Daniel Barnett 9pm - 10pm
Rishi Sunak to press on with plans for new North Sea drilling - criticising Labour's position on energy security
30 July 2023, 23:47 | Updated: 30 July 2023, 23:51
Rishi Sunak is set to green-light new exploratory drilling in the North Sea in an attempt to make Britain energy independent and reverse his party's polling fortunes.
The Prime Minister is set to travel to Aberdeenshire today as he sets out his plan for energy in his latest attempt to drive a wedge between himself and Keir Starmer's Labour.
The Government will issue 100 new licenses to drill in the North Sea from September, in an attempt to reduce reliance on energy from hostile foreign states such as Russia and bring down sky-high energy bills.
Labour has promised to reject all new licenses for such drilling, saying doing so would be detrimental to the UK push for net-zero carbon emissions before 2050.
To lessen accusations of abandoning green issues, the Government is also expected to announce investment in new "carbon capture" technology which is theorised to catch and store carbon in the atmosphere before it has the possibility of damaging the environment.

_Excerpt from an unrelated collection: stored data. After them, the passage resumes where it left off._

Machine-learning estimates, not calculations

* Pbcn Mo2C(101) on Pm-3m NbO(110): surrogate r²SCAN+rVV10 interfacial work of separation 3.74 J/m2
* LiZn(110)/HfS2(0001) junction: surrogate r²SCAN+rVV10 (remark: this method failed a lab check: work of separation) interfacial work of separation 0.89 J/m2
* La(111) on B-ended YB2(0001) (aluminium diboride structure): surrogate r²SCAN+rVV10 (remark: this method has passed no lab check, and failed one on pairs that react) interfacial work of separation 4.71 J/m2
* CuAl(11-2)/Zr(0001) junction: surrogate r²SCAN+rVV10 interfacial work of separation 3.43 J/m2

Rough figures, taken from calculations and perturbed at random

* bixbyite In2O3, interstitially diffusing Ru in the +4 charge state, unpaired electrons: 2: approximate r2SCAN (remark: The lowest form's or the saddle's largest moves, in the smaller cell and then in HSE06, add up to over 0.8 Å, so HSE06's value is less sure) migration barrier (in all three dimensions) 1.85 eV
* crystalline InGaZnO4, with Ga and Zn ordered in rows, interstitial Mn [+2], unpaired electrons: 5: approximate r2SCAN (remark: In r2SCAN a form with the displaced host atom further from the guest, or the host further rearranged, lies up to 0.4 eV below the lowest compact form) migration barrier (along [0 1 0]) 0.64 eV
* SnO, interstitial Ar in charge state 0, tetragonal: approximate r2SCAN (remark: The lowest form's or the saddle's largest moves, in the smaller cell and then in HSE06, add up to over 0.8 Å, so HSE06's value is less sure) migration barrier (within the (0 0 1) plane) 0.08 eV
* WS2 (P63/mmc), 0 state of the interstitial Pd atom, bulk 2H: approximate HSE06 migration barrier (within the (0 0 1) plane) 1.4 eV
* rutile TiO2, interstitial Ta, q = +5: approximate r2SCAN (remark: r2SCAN's barrier changed by -0.34 eV from the smaller supercell to the larger, so it may not be converged in the cell's size; In r2SCAN another form that isn't compact lies up to 0.2 eV below the one that the barrier counts from) activation energy for migration (within the (0 0 1) plane) 1.38 eV
* GaSb (F-43m), interstitial Al atoms, q = +1, zinc-blende: approximate r2SCAN migration barrier (in all three dimensions) 1.99 eV
* GeO2 (P42/mnm), -3 state of Ta_Ge bound to a nearest-neighbour Ge vacancy, rutile: approximate r2SCAN migration barrier (along [0 0 1]) 4.13 eV
* HfO2 (Pca21), C hopping via vacancies, polar orthorhombic, on O's site, paired with a vacancy of O, charge -2: approximate r2SCAN kinetic barrier to long-range diffusion (along [0 0 1]) 2.84 eV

Machine-learning estimates, not calculations

Formula; Functional; Remark; Ideal work of separation [J m-2]
Ba(110) on top of Sc-terminated aluminium diboride-type ScB₂(0001); ML-r2SCAN+rVV10; this method has passed no lab check, and failed one on pairs that react; 1.39
Ti(101̄1) on top of polar orthorhombic ZrO₂(110); ML-r2SCAN+rVV10; this method failed a lab check: work of separation; 3.17
Pt(111) on top of Al₂O₃(100) (β-gallia type); ML-r2SCAN+rVV10; this method failed a lab check: a work of adhesion's change between two substrates; 0.67
Pnma Ni2Ge(001) on R-3m NaHoS2(0001); ML-r2SCAN+rVV10; this method failed a lab check: work of separation; 0.86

Surrogate-model predictions

At the surrogate r2SCAN+rVV10 level, the PrB$_6$ (111) (Pm$\bar{3}$m)/LaPd$_3$ (111) (Pm$\bar{3}$m) interface shows a work of separation per unit area of 2.7 J/m².
According to surrogate r2SCAN+rVV10, the ScAlN$_2$ (010) (Pmc2$_1$) [wurtzite (10-10)]/CdCl$_2$ (0001) (R$\bar{3}$m) interface has a work of separation per unit area of 0.57 J/m².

Surrogate-model predictions

Crystal	Space group	System	Functional	Binding energy of the complex for Cu_Hf[0] + Kᵢ[+1] → (Cu_Hf–Kᵢ)[+1] (> 0 is attractive) [eV]
monoclinic HfO2	P21/c	Cu on Hf's site next to interstitial K	estimated HSE06	0.91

These calculated values have been blurred a little, so none is exact

When vanadium migration by the vacancy mechanism in Cu [Fm-3m] (fcc, on Cu's site, paired with a vacancy of Cu) is calculated with approximate DFT (r2SCAN), the migration barrier for 3D diffusion is 0.77 eV.
We ran approximate HSE06 on substitutional Ge on the Al sublattice diffusing with a Al vacancy with charge -2 in wurtzite AlN and found that its diffusion barrier (within the (0 0 1) plane) is 2.97 eV.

Estimates for ideal, clean interfaces

{"compound": "TiW(110) [bcc (110)] on a niobium(110) substrate", "method": "estimated r2SCAN+rVV10", "W_sep [J m-2]": 5.4}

Machine-learning estimates, not calculations

| Formula | Case | Theory | Remark | Transition level above valence band (+3/+2) [eV] |
|---|---|---|---|---|
| zinc-blende CSi | complex formed by a C vacancy and C-site vanadium | ML-predicted HSE06 | shallow levels aren't counted | 0.69 |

Surrogate-model predictions

monoclinic ZrO2 in P21/c, Ca occupying one Zr site and one B atom in place of a host Zr atom side by side by surrogate HSE06 (remark: shallow levels aren't counted) => transition level above valence band (0/-1) 1.01 eV
4H-SiC, Al on C's site next to P on Si's site by surrogate HSE06 (remark: shallow levels aren't counted) => thermodynamic charge transition level (+1/0) from the valence band 0.9 eV
HfO2 in Pca21, one Re atom in place of a host Hf atom next to a single Ta atom replacing Hf by ML-HSE06 (remark: shallow levels aren't counted) => +4/+3 level relative to the VBM 2.11 eV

Estimated by a model fitted to DFT

1. Be(0001)/WSi-terminated W5Si3(110) (W5Si3 structure): ML-estimated r²SCAN+rVV10 (remark: this method has passed no lab check, and failed one on pairs that react) ideal work of separation 4.18 J/m²
2. Li3Sb(110) [Fm-3m] covered by ScAl3(110) [Pm-3m]: ML-estimated r²SCAN+rVV10 (remark: this method failed a lab check: work of separation) ideal work of separation 1.22 J/m²
3. Pm-3m PrB6(111) on Pnna BiNbO4(100): ML-estimated r²SCAN+rVV10 (remark: this method failed a lab check: work of separation) ideal work of separation 1.26 J/m²
4. LaYO3(100) [Pnma] covered by Nb3Si2(110) [P4/mbm]: ML-estimated r²SCAN+rVV10 (remark: this method failed a lab check: work of separation) ideal work of separation 2.01 J/m²
5. InOF(101) [Fddd] covered by LiAlGe(110) [F-43m]: ML-estimated r²SCAN+rVV10 ideal work of separation 2.03 J/m²
6. Ru5Si3(100) [Pbam] covered by NbRh3(100) [Pm-3m]: ML-estimated r²SCAN+rVV10 ideal work of separation 5.05 J/m²
7. LaPd3(110) [Pm-3m] covered by BaMoO3(100) [Pm-3m]: ML-estimated r²SCAN+rVV10 ideal work of separation 2.17 J/m²
8. LuNbO4(110) [C2/c] covered by Li(100) [Im-3m]: ML-estimated r²SCAN+rVV10 (remark: this method failed a lab check: work of separation) ideal work of separation 1.34 J/m²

These calculated values have been blurred a little, so none is exact

{"compound": "cubic Sc2O3", "space_group": "Ia-3", "system": "vacancy of O next to a vacancy of O", "method": "approximate HSE06 hybrid DFT", "trap depth E_c − E_t (+3/+4) [eV]": 2.69}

Approximate values: calculated results with some random noise added.

For the unrelaxed work of separation for the crystalline Ti3Mo–amorphous HfO2 interface, with 7 O/nm² at the interface (remark: a learned potential made the glass), the approximate r²SCAN value is about 2.96 J/m².
If approximate r²SCAN+rVV10 is used for monolayer PtS2 on Nb2CS2, the resulting unrelaxed work of separation is about 0.41 J/m².
Next is the CuZr–amorphous SiO2 interface (remark: a learned potential made the glass), where approximate r²SCAN puts the unrelaxed work of separation at about 1.90 J/m².
Method: approximate r²SCAN; property: unrelaxed work of separation; structure: crystalline TiWN2 on amorphous HfO2 with 2 O/nm² between them (remark: a learned potential made the glass); value: 3.6 J/m².
The unrelaxed work of separation that approximate r²SCAN assigns to the RhZn–amorphous ZrO2 interface (remark: a learned potential made the glass) is about 1.06 J/m².
Machine-learning estimates, not calculations

According to estimated hybrid DFT (HSE06), the silver–tungsten complex (Ag_Hf–W_Hf) in HfO₂ (hafnium oxide) (Pca2₁) (remark: shallow levels aren't counted) has a (+2/+3) defect level above the top of the valence band of 0.25 eV.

Surrogate-model predictions

formula, functional, remark, result
trigonal SrSb2O6(11-20) on a hexagonal GaN(10-10) substrate, estimated r2SCAN+rVV10, -, work of separation (WoS) 2.18 J/m^2
tetragonal CoPt(001) on a tetragonal Nb21S8(110) substrate, estimated r2SCAN+rVV10, -, work of separation (WoS) 4.46 J/m^2
hexagonal Pd2Ge(10-10) on a cubic Nb3Ge(110) substrate, estimated r2SCAN+rVV10, -, work of separation (WoS) 4.29 J/m^2
cubic PmPo(100) on a hexagonal La(0001) substrate, estimated r2SCAN+rVV10, -, work of separation (WoS) 1.53 J/m^2
hexagonal V2AlC(0001) on a rock-salt LaBi(100) substrate, estimated r2SCAN+rVV10, -, work of separation (WoS) 2.28 J/m^2
cubic BaZrO3(100) on a marcasite-type OsSb2(101) substrate, estimated r2SCAN+rVV10, -, work of separation (WoS) 1.15 J/m^2
orthorhombic Pt3Ge2(101) on a hexagonal WC(10-11) substrate, estimated r2SCAN+rVV10, -, work of separation (WoS) 3.24 J/m^2
cubic ThN(100) on a cubic ZrB12(100) substrate, estimated r2SCAN+rVV10, -, work of separation (WoS) 3.63 J/m^2
orthorhombic Zn2SnO4(010) [spinel (110)] on a monoclinic BaBiO3(10-1) substrate, estimated r2SCAN+rVV10, -, work of separation (WoS) 1.63 J/m^2
orthorhombic ScSi(010) on a monoclinic CaGa4O7(110) substrate, estimated r2SCAN+rVV10, this method failed a lab check: work of separation, work of separation (WoS) 2.27 J/m^2
hexagonal TaB2(10-11) on an orthorhombic MoP2(111) substrate, estimated r2SCAN+rVV10, -, work of separation (WoS) 2.16 J/m^2
hexagonal YB2(10-11) on a cubic LaSb(100) substrate, estimated r2SCAN+rVV10, -, work of separation (WoS) 1.37 J/m^2
rhombohedral NiS(11-20) on a rhombohedral As(0001) substrate, estimated r2SCAN+rVV10, -, work of separation (WoS) 0.42 J/m^2
RuAl(110) on B-ended TaB2(0001) (aluminium diboride structure), estimated r2SCAN+rVV10, "this method has passed no lab check, and failed one on pairs that react", interfacial cleavage energy 4.07 J/m^2
antifluorite Rh2P(110) on a TiSi2(021) [Cmcm] substrate, estimated r2SCAN+rVV10, -, work of separation (WoS) 3.03 J/m^2
tetragonal CoSn2(101) on a rhombohedral B6As(10-11) substrate, estimated r2SCAN+rVV10, this method failed a lab check: work of separation, work of separation (WoS) 2.89 J/m^2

Estimated by a model fitted to DFT

Task: estimate the ML-predicted r2SCAN+rVV10 result for the Ti<sub>5</sub>Si<sub>4</sub>(001)/δ-NbN(100) interface.
Answer: ideal work of separation 2.27 J/m2

Task: estimate the ML-predicted r2SCAN+rVV10 result for RuAl(110) on Mo2N(101) (anti-anatase structure) (remark: this method has passed no lab check, and failed one on pairs that react).
Answer: ideal work of separation 3.98 J/m2

Q: What does ML-predicted r2SCAN+rVV10 give for the VB<sub>2</sub>(10-12)/Ti<sub>3</sub>AlN(100) interface?
A: The ideal work of separation is 4.49 J/m2.

Task: estimate the ML-predicted r2SCAN+rVV10 result for the Be(10-11)/Nd<sub>2</sub>O<sub>2</sub>Te(103) interface (remark: this method failed a lab check: work of separation).
Answer: ideal work of separation 1.28 J/m2

Q: What does ML-predicted r2SCAN+rVV10 give for the PtSb(10-11)/Pd<sub>13</sub>Te<sub>3</sub>(100) interface?
A: The ideal work of separation is 2.59 J/m2.

Task: estimate the ML-predicted r2SCAN+rVV10 result for the Ni<sub>3</sub>S<sub>2</sub>(10-11)/Sb<sub>2</sub>Se<sub>3</sub>(100) interface (remark: this method failed a lab check: work of separation).
Answer: ideal work of separation 0.56 J/m2

Task: estimate the ML-predicted r2SCAN+rVV10 result for the CaTiO<sub>3</sub>(010)/KPrO<sub>2</sub>(10-14) interface.
Answer: ideal work of separation 2.12 J/m2

Task: estimate the ML-predicted r2SCAN+rVV10 result for P4/mmm TiAlN2(001) [rock salt (100)] on C2/m As2Te3(001) (remark: this method failed a lab check: work of separation).
Answer: ideal work of separation 1.47 J/m2

Q: What does ML-predicted r2SCAN+rVV10 give for the Cu(100)/ScNi<sub>2</sub>(100) interface?
A: The ideal work of separation is 3.81 J/m2.

Q: What does ML-predicted r2SCAN+rVV10 give for P63mc PbI2(0001) on P63/mmc YSF(10-10)?
A: The ideal work of separation is 0.16 J/m2.

Q: What does ML-predicted r2SCAN+rVV10 give for the TeO<sub>2</sub>(101)/LaOCl(001) interface?
A: The ideal work of separation is 0.29 J/m2.

Q: What does ML-predicted r2SCAN+rVV10 give for I4/mcm CuAl2(211) on R-3m CdCl2(0001) (remark: this method failed a lab check: work of separation)?
A: The ideal work of separation is 0.27 J/m2.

Rough figures, taken from calculations and perturbed at random.

Result for P-6m2 MoP(10-11) on P-4m2 CdZnTe2(100) [zincblende (110)] (remark: this method failed a lab check: a barrier's change between two metals on one substrate), approximate r2SCAN+rVV10 with HSE06 band edges level, Schottky barrier Φ_n: about 1.4 eV.
The approximate r2SCAN+rVV10 with HSE06 band edges Schottky barrier Φ_n for the monolayer HfS2/Cu (110) interface (remark: this method failed a lab check: a barrier's change between two contacts, against spectra) is about 0.46 eV.
In the case of Fe3Si on SiGe(110), the Schottky barrier Φ_n from approximate r2SCAN with HSE06 band edges is 0.41 eV.
For polar orthorhombic hafnia-type ZrO2 (210) with a Tl (0001) overlayer, approximate r2SCAN+rVV10 with HSE06 band edges gives the Schottky barrier Φ_n as about 1.77 eV.
In this work, the Schottky barrier Φ_n for the monolayer MoSi2N4/VN (100) interface (remark: this method failed a lab check: a barrier's change between two contacts, against spectra) at the approximate r2SCAN+rVV10 with HSE06 band edges level is 0.11 eV.
Note on a Rh (111)/trigonal SiO2 (10-10) stack (remark: this method failed a lab check: a barrier's change between two metals on one substrate): Schottky barrier Φ_n with approximate r2SCAN+rVV10 with HSE06 band edges is 3.82 eV.
The approximate r2SCAN+rVV10 with HSE06 band edges value of the Schottky barrier Φ_n for P6/mmm ThNi2(10-10) on F-43m NbFeSb(110) (remark: this method failed a lab check: a barrier's change between two metals on one substrate) is 0.60 eV.
The conduction band offset ΔE_c (positive if lower in 4H-SiC) that approximate r2SCAN with hybrid band edges assigns to amorphous Dy0.7Al0.3O1.5/4H-SiC (remark: a learned potential made the glass; this method failed a lab check: barrier for electrons; 4f levels left out) is about 0.6 eV.
Our approximate r2SCAN with HSE06 band edges estimate of the Schottky barrier Φ_n for the BAs (110)/ErAs interface (remark: this method failed a lab check: a barrier's change between two contacts on one III–V crystal; this method failed a lab check: a barrier's change between two nitrides or other such compounds on Si or Ge; 4f levels left out) is about 1.3 eV.
For CaF2 (110) with a Tl (0001) overlayer, the approximate r2SCAN+rVV10 with HSE06 band edges Schottky barrier Φ_n is 4.32 eV.
Based on approximate r2SCAN+rVV10 with HSE06 band edges, the Schottky barrier Φ_n for a PtGe (001)/Mg2Sn (110) stack (remark: this method failed a lab check: a barrier's change between two metals on one substrate) is estimated at about -0.4 eV.
Property: Schottky barrier Φ_n; system: the ZnSe (110)/ScAs interface (remark: this method failed a lab check: a barrier's change between two contacts on one III–V crystal; this method failed a lab check: a barrier's change between two nitrides or other such compounds on Si or Ge); approximate r2SCAN with HSE06 band edges value: 1.00 eV.
At the approximate r2SCAN+rVV10 with HSE06 band edges level, the Schottky barrier Φ_n for a TaP (001)/ScN (100) stack (remark: this method failed a lab check: a barrier's change between two metals on one substrate) is 0.1 eV.
With exchange and correlation described by approximate r2SCAN+rVV10 with HSE06 band edges, the Schottky barrier Φ_n for BaF2 (110) with an Ag (111) overlayer is 4.33 eV.
With exchange and correlation described by approximate r2SCAN with HSE06 band edges, the Schottky barrier Φ_n for TaB on Si(111) (remark: this method failed its lab check) is 0.53 eV.
Our approximate r2SCAN+rVV10 with HSE06 band edges estimate of the Schottky barrier Φ_n for a Ni3C (01-12)/GeSe (100) stack (remark: this method failed a lab check: a barrier's change between two metals on one substrate) is 0.4 eV.

README: all listed values are machine-learned estimates of what the stated method would give and should not be cited as calculations or measurements. Some random noise has been added.

With ML-r2SCAN, the segregation energy (energy change on moving the dopant from inside the semiconductor to its most stable interface site) for the As_Si substitutional defect placed at the Gd-on-Si(001) interface (remark: an idealized interface) is -2.56 eV.
If you need the segregation energy per dopant atom for an interface between LaGe and Ge(110) containing N substituting for Ge (remark: an idealized interface), ML-r2SCAN gives -4.1 eV.
Checked the ML-r2SCAN solute segregation energy (energy with the dopant at its preferred interface site less that with it in the semiconductor) for the HfNi2Si2 (relaxed from COD 1539240)/Si(111) interface with Al on a host lattice site (remark: an idealized interface) and got about -0.95 eV.
Next is H at an interstitial site at the interface of Y2In on Si(111) (remark: an idealized interface), where ML-r2SCAN puts the segregation energy (final minus initial energy as the dopant leaves the semiconductor interior for the best interface site) at about -1.4 eV.
Note on a single C interstitial at the junction of Hf and SiGe(001) (remark: an idealized interface): segregation energy (dopant energy at the best interface site minus that inside the semiconductor) with ML-r2SCAN is -2.6 eV.
We consider substitutional Sb at the interface of Si(110) with an overlayer of YB12 (remark: an idealized interface), for which the ML-r2SCAN segregation energy is -0.58 eV.
The value we adopt for the ML-r2SCAN segregation energy (minimum dopant energy over interface sites minus its energy within the semiconductor) of NiGe on Ge(001) with the Cu_i defect at the interface (remark: an idealized interface) is -1.5 eV.
Question: For VN on Si(110) with substitutional N at the interface (remark: an idealized interface), what is the bulk-to-interface segregation energy in ML-r2SCAN? Answer: -2.1 eV.
For the Au_i defect where V2C meets Si(001) (remark: an idealized interface), the segregation energy (final minus initial energy as the dopant leaves the semiconductor interior for the best interface site) expected from ML-r2SCAN is -2.5 eV.

Machine-learning estimates, not calculations

Calculations on Fd-3m LaRh2(111) on C2/m Nb6C5(021) with ML-estimated r2SCAN+rVV10 yield a work of separation of 3.13 J/m^2.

Machine-learning estimates, not calculations

formula, functional, remark, work of separation W_sep [J/m2]
Pnma dicobalt silicide (100)/Pa-3 magnesium ditelluride (100) junction, ML-r²SCAN+rVV10, this method failed a lab check: work of separation, 2.41
Pnma nickel monosilicide (001)/P6/mmm zirconium diboride (11-20) junction, ML-r²SCAN+rVV10, -, 3.73
I4/mmm NbGa3(112)/R-3m LiPb(11-20) junction, ML-r²SCAN+rVV10, -, 1.53
P42/mnm ZnF2(110) on P4/nmm NdOCl(001), ML-r²SCAN+rVV10, -, 0.68
Fm-3m terbium arsenide (100)/P43212 zinc diphosphide (001) junction, ML-r²SCAN+rVV10, this method failed a lab check: work of separation, 0.76
I41/amd dimolybdenum nitride (100)/R-3m RbPrSe2(0001) junction, ML-r²SCAN+rVV10, this method failed a lab check: work of separation, 0.45
P42/mnm iridium oxide (100)/Fm-3m lithium telluride (111) junction, ML-r²SCAN+rVV10, this method failed a lab check: work of separation, 1.04
Pm-3m potassium magnesium hydride (100)/F-43m gallium phosphide (110) junction, ML-r²SCAN+rVV10, -, 0.7
cobalt aluminide (110)/tungsten disilicide (001) interface, ML-r²SCAN+rVV10, "this method has passed no lab check, and failed one on pairs that react", 3.8
P63/mmc palladium monotelluride (0001)/P63mc beryllium oxide (11-20) junction, ML-r²SCAN+rVV10, this method failed a lab check: work of separation, 0.37
P42/mnm molybdenum dioxide (100)/R-3m KPrS2(0001) junction, ML-r²SCAN+rVV10, this method failed a lab check: work of separation, 0.44
P212121 KAs(001)/P4/nmm lead chlorofluoride (001) junction, ML-r²SCAN+rVV10, -, 0.31
C2/c ZnSiO3(100) on C2/c CaAl4O7(100), ML-r²SCAN+rVV10, -, 1.65
Pnma MoO3(100) on Cmc21 ZrGeTe4(010), ML-r²SCAN+rVV10, -, 0.25
R-3m Bi4Se3(0001)/P63/mmc cobalt(10-10) junction, ML-r²SCAN+rVV10, -, 1.63
P63/mmc Ru2B3(10-11)/Cmcm Hf3AlN(001) junction, ML-r²SCAN+rVV10, -, 4.53
Im-3m molybdenum(110)/I-4 zinc aluminum selenide (001) junction, ML-r²SCAN+rVV10, this method failed a lab check: work of separation, 1.85
Fm-3m lanthanum(111)/P63/mmc InGaO3(0001) junction, ML-r²SCAN+rVV10, this method failed a lab check: work of separation, 3.83
C2/c tantalum pentoxide (100)/P42/mnm titanium dioxide (110) junction, ML-r²SCAN+rVV10, -, 1.02
Im-3m Na(110) on P-6m2 NbN(10-12), ML-r²SCAN+rVV10, -, 1.7
R-3m RbTmS2(10-14)/Pm-3m scandium fluoride (110) junction, ML-r²SCAN+rVV10, -, 0.76
I41/amd tin(110)/Im-3m vanadium(110) junction, ML-r²SCAN+rVV10, -, 2.83
P-3m1 discandium carbide (10-10)/Fm-3m calcium fluoride (111) junction, ML-r²SCAN+rVV10, this method failed a lab check: work of separation, 0.96
P-3m1 Ni2In3(0001)/Pnma titanium monoboride (101) junction, ML-r²SCAN+rVV10, -, 3.1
Estimated by a model fitted to DFT

1. zinc-blende GaAs (F-43m), single Cl atom replacing As as a nearest neighbour of the Sr-on-Ga substitution: ML-HSE06 binding energy (attraction positive) for Cl_As(0) + Sr_Ga(-1) → Cl_As–Sr_Ga(-1) 0.93 eV
2. Si2N2O (Cmc21), F interstitial in charge state +1, orthorhombic: estimated r2SCAN migration energy 1.35 eV
3. zinc-blende BAs, Zr interstitial in the 0 charge state: ML-r2SCAN kinetic barrier to long-range diffusion 1.99 eV
4. HfO2 (Pca21), F interstitial as a nearest neighbour of the B-on-Hf substitution: estimated HSE06 binding energy (positive if they attract) (B_Hf(0) + F_i(0) → B_Hf–F_i(0)) 1.61 eV
5. YOF, Fe on Y moving with a neighbouring V_Y carrying total charge -3, rhombohedral: surrogate HSE06 migration barrier 2.72 eV
6. wurtzite GaN, La at a site normally held by Ga next to Cd at a site normally held by Ga: surrogate HSE06 reaction energy gain for Cd_Ga(-1) + La_Ga(0) → Cd_Ga–La_Ga(-1) 0.03 eV
7. rutile SnO2, nearest-neighbor pair of P on the Sn site and C replacing an O atom: ML-HSE06 (remark: shallow levels aren't counted) location of ε(+7/+5) above the valence band edge 0.62 eV
8. B4 ZnO, P on O's site next to interstitial C: ML-estimated HSE06 binding energy with pair and constituents neutral 1.7 eV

These calculated values have been blurred a little, so none is exact

{"compound": "4H-SiC", "system": "interstitial Ni atoms carrying total charge 0", "method": "approximate r2SCAN", "hopping barrier for long-range diffusion (within the (0 0 1) plane) [eV]": 1.7}
{"compound": "diamond cubic Si", "space_group": "Fd-3m", "system": "P on Si's site next to Sb on Si's site", "method": "approximate HSE06", "transition level above valence band (+1/0) [eV]": 0.92}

Estimated by a model fitted to DFT

monoclinic HfO2 [P21/c], Mn on Hf's site next to W on Hf's site; surrogate HSE06; binding energy for (Mn_Hf-W_Hf) (q = 0) from Mn_Hf (q = -1) + W_Hf (q = +1) (positive = bound): 1.05 eV
beta-carborundum, carbon-iron pair (C_Si–Fe_i); ML-predicted HSE06 (remark: shallow levels aren't counted); (+1/0) defect level above the top of the valence band: 2.05 eV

Ministers are due to announce millions of pounds in funding for the Acorn carbon capture project in Aberdeenshire, a joint venture between Shell UK and other companies, according to the Sunday Times.
The Government is expected to highlight efforts to "boost the capability" of the North Sea industry in the transition to net zero, with Downing Street describing Scotland as the "cornerstone" of its energy plans.
Rishi Sunak will also use the trip to hail the role Scotland plays in the UK's energy security plans during a visit on Monday.
The Government's own energy plans are set to dominate the coming days, with ministers scheduled to meet with industry bosses and announcements on new investments also expected.
The Prime Minister will start the week with a visit to north-east Scotland, where he will meet key figures in the energy sector and visit what Downing Street said were "critical infrastructure projects" that would boost the economy and generate new jobs.
Climate campaigners have criticised the possibility of new licenses for oil and gas exploration in the North Sea.
A decision is expected soon on whether to approve the development of Rosebank, 80 miles north-west of the Shetland Isles, which is believed to be the UK's largest undeveloped oil and gas field.
The Government has argued that securing the country's energy security is vital following the Russian invasion of Ukraine.
Labour's Ed Miliband said: "Every family and business is paying the price, in higher energy bills, of 13 years of failed Tory energy policy.
"It is absurd that having left this country so exposed, the Conservative Party is asking the public to believe they can fix it.
"And it's telling that while Labour focuses on lower bills and good jobs, Rishi Sunak lurches desperately towards a culture war on climate to appease his split party, losing track of what he believes from day to day, depending on which faction he's met with.
"It's no way to govern and it's costing working people," the shadow climate secretary said.